Problem: Extract all of the data and reproduce it precisely.

Source material:

══════════════════════════════

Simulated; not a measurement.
{"formula": "Mg2Cd3TeS4", "space_group": "I-4m2", "property": "orbital make-up of the electronic states", "method": {"name": "r²SCAN+rVV10, with Löwdin's projections of the states", "program": "our DFT code", "known_error": "In our tests on 61 crystals, our DFT code and VASP agreed within 0.05 eV on a centre and 1 point on a share nine times in ten, but another choice of orbitals often changes a share by 10 to 60% of itself, and typically moves a centre by 0.1 eV, or by 0.3 for an early metal's d and 0.7 for a metal's p."}, "notes": ["Our DFT code projects the states on free atoms' orbitals, made orthogonal by Löwdin's method, and our own script averages over energy, so counts and shares are approximate.", "A shell's centre is the mean energy of the middle 80% of its filled states, over all its element's atoms, and its marks are the means around their 10% and 90% points. Its count includes its share of the bonds, so a formally empty shell has one too.", "In our tests against measurement (in arXiv:1505.05245 and arXiv:2007.11150), r²SCAN put the d states of Zn and Cd 1.6 to 3.2 eV too high.", "Energies are from the valence-band top, and states are counted down to −17 eV. A shell may have gaps between its marks, so its centre is a mean and needn't be a level. Weight in a distant band can pull a mark far out, and the centre too.", "The shares of the highest filled and the lowest empty state are means over any states that are degenerate with them. Those within 0.3 eV can differ, since a flatter band nearby can outweigh that state.", "These states are calculated without spin–orbit coupling, which would split Te 5p.", "The remaining notes are on the crystal's structure and ground state.", "The gap in r²SCAN+rVV10 is typically 20 to 30% too narrow, by our tests."], "caution": "Some of these results are doubtful; see the notes after them.", "structure": {"cell": {"a": 4.211, "c": 28.911}, "sites": [["Mg", "4e", 0, 0, 0.4066], ["Cd", "2a", 0, 0, 0], ["Cd", "4e", 0, 0, 0.1875], ["Te", "2c", 0, 0.5, 0.25], ["S", "4f", 0, 0.5, 0.0495], ["S", "4f", 0, 0.5, 0.6375]], "relaxed_in": "r²SCAN+rVV10", "starting_structure": "a calculated one, made by putting other elements into a structure from the Materials Project or the Crystallography Open Database and relaxing it with the learned potential PET-OMat"}, "values": {"filled_shells": {"Cd 4d": {"electrons_per_atom": 10.0, "centre_eV": -8.3, "lower_mark_eV": -8.5, "upper_mark_eV": -8.0}, "Te 5s": {"electrons_per_atom": 1.9, "centre_eV": -10.74, "lower_mark_eV": -11.2, "upper_mark_eV": -6.8}, "Te 5p": {"electrons_per_atom": 5.1, "centre_eV": -1.92, "lower_mark_eV": -4.7, "upper_mark_eV": -0.3}, "S 3p": {"electrons_per_atom": 5.3, "centre_eV": -2.78, "lower_mark_eV": -4.6, "upper_mark_eV": -1.6}}, "shares_within_0.3_eV_of_the_valence_band_top_percent": {"Te 5p": 87, "S 3p": 6, "Cd 4d": 3, "the rest": 4}, "shares_within_0.3_eV_of_the_conduction_band_bottom_percent": {"S 3p": 7, "Te 5s": 5, "Te 5p": 2, "the rest": 85}, "shares_of_the_highest_filled_state_percent": {"Te 5p": 93, "Cd 4d": 3, "the rest": 4}, "shares_of_the_lowest_empty_state_percent": {"Te 5s": 6, "S 3p": 3, "the rest": 91}}, "ground_state": {"method": "r²SCAN+rVV10", "program": "our DFT code", "energy_above_hull_meV_per_atom": 51, "magnetic_order": "none"}, "notes_on_the_results": {"notes": ["The rest of the states lies in shells that aren't named, such as most elements' outer s, or in no orbital, as between the atoms. At the conduction-band bottom it is so large that the named shells are a poor description. Most metals' empty p shells aren't projected on, so their neighbours' counts and shares take in part of that weight."]}, "run_times": {"this_property": ["Our DFT code, r²SCAN+rVV10 single point with density of states (10 atoms, 6×6×6 k-mesh, 13×13×13 k-mesh for the density of states): 60 s on 16 vCPUs (AMD EPYC)."]}}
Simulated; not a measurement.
{"formula": "Mg5In", "space_group": "P-62m", "property": "relaxed structure and formation energy", "method": {"name": "r²SCAN", "program": "dft", "known_error": "On alloys and other crystals with few anions or none in our tests, it missed measured formation enthalpies by 0.05 eV per atom and volumes by 1.5% on average. Its competing phases and elements may have used any of our builds. Put on one zero, their energies agreed within 0.13 meV per atom in nine of ten, but about one magnetic run in fifty ended in another state."}, "notes": ["A learned potential took the relaxation's first steps, and DFT finished it. No distortion of lower symmetry was looked for, except any that an order of spins or orbitals brings, so the crystal may be unstable against one.", "The hull is built from a list of measured and predicted phases of these elements, in the same method. Most of those were relaxed by a learned potential and then loosely by DFT, which in a few left the potential's cell as it was.", "The states at the Fermi level are averaged over about 0.1 eV.", "A label such as Mg1 counts that element's sites, in the structure's order.", "The formation energy is relative to hcp Mg and tetragonal In.", "The relaxed crystal is itself among the listed phases, one from the Materials Project."], "structure": {"cell": {"a": 5.503, "c": 5.141}, "sites": [["Mg", "2c", "1/3", "2/3", 0], ["Mg", "3g", 0.3316, 0, 0.5], ["In", "1a", 0, 0, 0]], "relaxed_in": "r²SCAN", "before_relaxation": {"source": "a calculated one from the Open Quantum Materials Database", "space_group": "P-62m", "cell": {"a": 5.514, "c": 5.167}, "sites": [["Mg", "2c", "1/3", "2/3", 0], ["Mg", "3g", 0.3337, 0, 0.5], ["In", "1a", 0, 0, 0]]}}, "values": {"formation_energy_eV_per_atom": -0.057, "energy_above_hull_meV_per_atom": 17, "cohesive_energy_eV_per_atom": 1.88, "band_gap_eV": 0.0, "states_at_fermi_level_per_eV_per_atom": 0.46, "unenhanced_sommerfeld_coefficient_mJ_per_K2_per_mol_of_atoms": 1.09, "density_g_per_cm3": 2.91, "volume_Å3_per_atom": 22.47, "magnetic_order": "none", "dimensions_of_bonding": 3, "is_polar": false, "nearest_neighbours_Å": {"Mg–In": 3.15, "Mg–Mg": 3.16}, "neighbours": {"Mg1": "9 Mg (6 at 3.16 and 3 at 3.18 Å) and 3 In at 3.18 Å [anticuboctahedron]", "Mg2": "2 In at 3.15 Å and 10 Mg (6 at 3.16 and 4 at 3.19 Å) [anticuboctahedron]", "In": "12 Mg (6 at 3.15 and 6 at 3.18 Å) [anticuboctahedron]"}, "lowest_mixture_of_other_formulas": [{"formula": "Mg3In", "space_group": "Pm-3m", "share_of_atoms": 0.667, "formation_energy_eV_per_atom": -0.111, "structure_is_from": "the Materials Project"}, {"formula": "Mg", "share_of_atoms": 0.333}], "energy_above_that_mixture_meV_per_atom": 17}, "notes_on_the_results": {"notes": ["Another structure of this formula, one from the Materials Project in space group R32, lies 3 meV per atom above the crystal, which counts as a tie, and has nearly the same volume.", "No moments survive from a start with parallel spins."]}, "run_times": {"relaxation_and_ground_state": ["The learned potential PET-MAD, first guess at the structure, which DFT may not use (6 atoms): 12 s on 4 vCPUs (AMD EPYC).", "r²SCAN single point, 4 runs (6 atoms): from 6 s (810 k-points) to 17 s (7×7×7 k-mesh, spin-polarised, light settings) on 4 vCPUs, summing to 49 s.", "r²SCAN relaxation (6 atoms, 392 k-points, 6 steps): 17 s on 4 vCPUs (Intel Xeon).", "r²SCAN relaxation (6 atoms, 810 k-points, 7 steps): 11 s on 16 vCPUs (Intel Xeon).", "r²SCAN single point with band energies (6 atoms, 392 k-points, bands at 147 k-points): 37 s on 4 vCPUs (Intel Xeon).", "Together these used 11 vCPU-minutes."]}}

══════════════════════════════

Solved exercise:
Simulated; not a measurement.
{"formula": "Mg2Cd3TeS4", "space_group": "I-4m2", "property": "orbital make-up of the electronic states", "method": {"name": "r²SCAN+rVV10, with Löwdin's projections of the states", "program": "our DFT code", "known_error": "In our tests on 61 crystals, our DFT code and VASP agreed within 0.05 eV on a centre and 1 point on a share nine times in ten, but another choice of orbitals often changes a share by 10 to 60% of itself, and typically moves a centre by 0.1 eV, or by 0.3 for an early metal's d and 0.7 for a metal's p."}, "notes": ["Our DFT code projects the states on free atoms' orbitals, made orthogonal by Löwdin's method, and our own script averages over energy, so counts and shares are approximate.", "A shell's centre is the mean energy of the middle 80% of its filled states, over all its element's atoms, and its marks are the means around their 10% and 90% points. Its count includes its share of the bonds, so a formally empty shell has one too.", "In our tests against measurement (in arXiv:1505.05245 and arXiv:2007.11150), r²SCAN put the d states of Zn and Cd 1.6 to 3.2 eV too high.", "Energies are from the valence-band top, and states are counted down to −17 eV. A shell may have gaps between its marks, so its centre is a mean and needn't be a level. Weight in a distant band can pull a mark far out, and the centre too.", "The shares of the highest filled and the lowest empty state are means over any states that are degenerate with them. Those within 0.3 eV can differ, since a flatter band nearby can outweigh that state.", "These states are calculated without spin–orbit coupling, which would split Te 5p.", "The remaining notes are on the crystal's structure and ground state.", "The gap in r²SCAN+rVV10 is typically 20 to 30% too narrow, by our tests."], "caution": "Some of these results are doubtful; see the notes after them.", "structure": {"cell": {"a": 4.211, "c": 28.911}, "sites": [["Mg", "4e", 0, 0, 0.4066], ["Cd", "2a", 0, 0, 0], ["Cd", "4e", 0, 0, 0.1875], ["Te", "2c", 0, 0.5, 0.25], ["S", "4f", 0, 0.5, 0.0495], ["S", "4f", 0, 0.5, 0.6375]], "relaxed_in": "r²SCAN+rVV10", "starting_structure": "a calculated one, made by putting other elements into a structure from the Materials Project or the Crystallography Open Database and relaxing it with the learned potential PET-OMat"}, "values": {"filled_shells": {"Cd 4d": {"electrons_per_atom": 10.0, "centre_eV": -8.3, "lower_mark_eV": -8.5, "upper_mark_eV": -8.0}, "Te 5s": {"electrons_per_atom": 1.9, "centre_eV": -10.74, "lower_mark_eV": -11.2, "upper_mark_eV": -6.8}, "Te 5p": {"electrons_per_atom": 5.1, "centre_eV": -1.92, "lower_mark_eV": -4.7, "upper_mark_eV": -0.3}, "S 3p": {"electrons_per_atom": 5.3, "centre_eV": -2.78, "lower_mark_eV": -4.6, "upper_mark_eV": -1.6}}, "shares_within_0.3_eV_of_the_valence_band_top_percent": {"Te 5p": 87, "S 3p": 6, "Cd 4d": 3, "the rest": 4}, "shares_within_0.3_eV_of_the_conduction_band_bottom_percent": {"S 3p": 7, "Te 5s": 5, "Te 5p": 2, "the rest": 85}, "shares_of_the_highest_filled_state_percent": {"Te 5p": 93, "Cd 4d": 3, "the rest": 4}, "shares_of_the_lowest_empty_state_percent": {"Te 5s": 6, "S 3p": 3, "the rest": 91}}, "ground_state": {"method": "r²SCAN+rVV10", "program": "our DFT code", "energy_above_hull_meV_per_atom": 51, "magnetic_order": "none"}, "notes_on_the_results": {"notes": ["The rest of the states lies in shells that aren't named, such as most elements' outer s, or in no orbital, as between the atoms. At the conduction-band bottom it is so large that the named shells are a poor description. Most metals' empty p shells aren't projected on, so their neighbours' counts and shares take in part of that weight."]}, "run_times": {"this_property": ["Our DFT code, r²SCAN+rVV10 single point with density of states (10 atoms, 6×6×6 k-mesh, 13×13×13 k-mesh for the density of states): 60 s on 16 vCPUs (AMD EPYC)."]}}
Simulated; not a measurement.
{"formula": "Mg5In", "space_group": "P-62m", "property": "relaxed structure and formation energy", "method": {"name": "r²SCAN", "program": "dft", "known_error": "On alloys and other crystals with few anions or none in our tests, it missed measured formation enthalpies by 0.05 eV per atom and volumes by 1.5% on average. Its competing phases and elements may have used any of our builds. Put on one zero, their energies agreed within 0.13 meV per atom in nine of ten, but about one magnetic run in fifty ended in another state."}, "notes": ["A learned potential took the relaxation's first steps, and DFT finished it. No distortion of lower symmetry was looked for, except any that an order of spins or orbitals brings, so the crystal may be unstable against one.", "The hull is built from a list of measured and predicted phases of these elements, in the same method. Most of those were relaxed by a learned potential and then loosely by DFT, which in a few left the potential's cell as it was.", "The states at the Fermi level are averaged over about 0.1 eV.", "A label such as Mg1 counts that element's sites, in the structure's order.", "The formation energy is relative to hcp Mg and tetragonal In.", "The relaxed crystal is itself among the listed phases, one from the Materials Project."], "structure": {"cell": {"a": 5.503, "c": 5.141}, "sites": [["Mg", "2c", "1/3", "2/3", 0], ["Mg", "3g", 0.3316, 0, 0.5], ["In", "1a", 0, 0, 0]], "relaxed_in": "r²SCAN", "before_relaxation": {"source": "a calculated one from the Open Quantum Materials Database", "space_group": "P-62m", "cell": {"a": 5.514, "c": 5.167}, "sites": [["Mg", "2c", "1/3", "2/3", 0], ["Mg", "3g", 0.3337, 0, 0.5], ["In", "1a", 0, 0, 0]]}}, "values": {"formation_energy_eV_per_atom": -0.057, "energy_above_hull_meV_per_atom": 17, "cohesive_energy_eV_per_atom": 1.88, "band_gap_eV": 0.0, "states_at_fermi_level_per_eV_per_atom": 0.46, "unenhanced_sommerfeld_coefficient_mJ_per_K2_per_mol_of_atoms": 1.09, "density_g_per_cm3": 2.91, "volume_Å3_per_atom": 22.47, "magnetic_order": "none", "dimensions_of_bonding": 3, "is_polar": false, "nearest_neighbours_Å": {"Mg–In": 3.15, "Mg–Mg": 3.16}, "neighbours": {"Mg1": "9 Mg (6 at 3.16 and 3 at 3.18 Å) and 3 In at 3.18 Å [anticuboctahedron]", "Mg2": "2 In at 3.15 Å and 10 Mg (6 at 3.16 and 4 at 3.19 Å) [anticuboctahedron]", "In": "12 Mg (6 at 3.15 and 6 at 3.18 Å) [anticuboctahedron]"}, "lowest_mixture_of_other_formulas": [{"formula": "Mg3In", "space_group": "Pm-3m", "share_of_atoms": 0.667, "formation_energy_eV_per_atom": -0.111, "structure_is_from": "the Materials Project"}, {"formula": "Mg", "share_of_atoms": 0.333}], "energy_above_that_mixture_meV_per_atom": 17}, "notes_on_the_results": {"notes": ["Another structure of this formula, one from the Materials Project in space group R32, lies 3 meV per atom above the crystal, which counts as a tie, and has nearly the same volume.", "No moments survive from a start with parallel spins."]}, "run_times": {"relaxation_and_ground_state": ["The learned potential PET-MAD, first guess at the structure, which DFT may not use (6 atoms): 12 s on 4 vCPUs (AMD EPYC).", "r²SCAN single point, 4 runs (6 atoms): from 6 s (810 k-points) to 17 s (7×7×7 k-mesh, spin-polarised, light settings) on 4 vCPUs, summing to 49 s.", "r²SCAN relaxation (6 atoms, 392 k-points, 6 steps): 17 s on 4 vCPUs (Intel Xeon).", "r²SCAN relaxation (6 atoms, 810 k-points, 7 steps): 11 s on 16 vCPUs (Intel Xeon).", "r²SCAN single point with band energies (6 atoms, 392 k-points, bands at 147 k-points): 37 s on 4 vCPUs (Intel Xeon).", "Together these used 11 vCPU-minutes."]}}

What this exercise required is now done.